While LCA agreed that there are “significant shortcomings” in the dual family law courts structure, and the management of the family law system, and that improved outcomes for families and children following the breakdown of relationships must be achieved, it said the “court structural changes as proposed by the bills, will produce efficiencies, reduction in delays and deliverables for the community”.


It further noted that it did not agree with the government’s assertions that the bills – in their current form – would “reduce complexity or legal costs in the family law system”, nor that “the PwC Report makes a business case or policy foundation supportive of the changes proposed by the bills”.

In addition, it said it did not understand why “government chose not to give either to the Family Law Council or to the ALRC a commission to examine structural change”.

It recommended that the move to a “single point of entry, harmonisation of rules and forms, and unification of procedures” in the family law system be implemented without further delay by the relevant heads of jurisdictions.

“They are matters in respect of which there appears little controversy as to their merits and have near universal acceptance (and can be implemented by reference to the rules of court with no legislative amendments required),” LCA wrote in its submission.

It did note, however, that it was “timely” for the government to have commissioned the ALRC to undertake a “far-reaching review” of the Australian family law system.

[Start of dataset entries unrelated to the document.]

Computed values

ordered Ga$_{0.5}$Al$_{0.5}$Te$_{0.125}$Se$_{0.875}$ (P3m1, no. 156), ε_[11$\bar{2}$0] = -2%, uniaxial
functional: r2SCAN+D3(BJ)
remark: without LO-TO splitting
maximum zone-center phonon frequency (no LO-TO splitting): 462 cm⁻¹

Sn$_2$ZnZr (P4/mmm, no. 123), at the lattice parameters of ZrZnAl$_2$
functional: PBEsol
remark: without LO-TO splitting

“Upon receipt of the ALRC Report and its proposals, recommendations and critiques, consideration should be given to whether the stated aims of the bills can be better and more effectively achieved by proper funding of the existing court system, timely appointment of judicial officers, improved case management, more intensive use of registrars, proper funding of legal aid, and/or the structural reforms to the family law courts system put forward in the Semple Report and by the [NSW Bar Association].”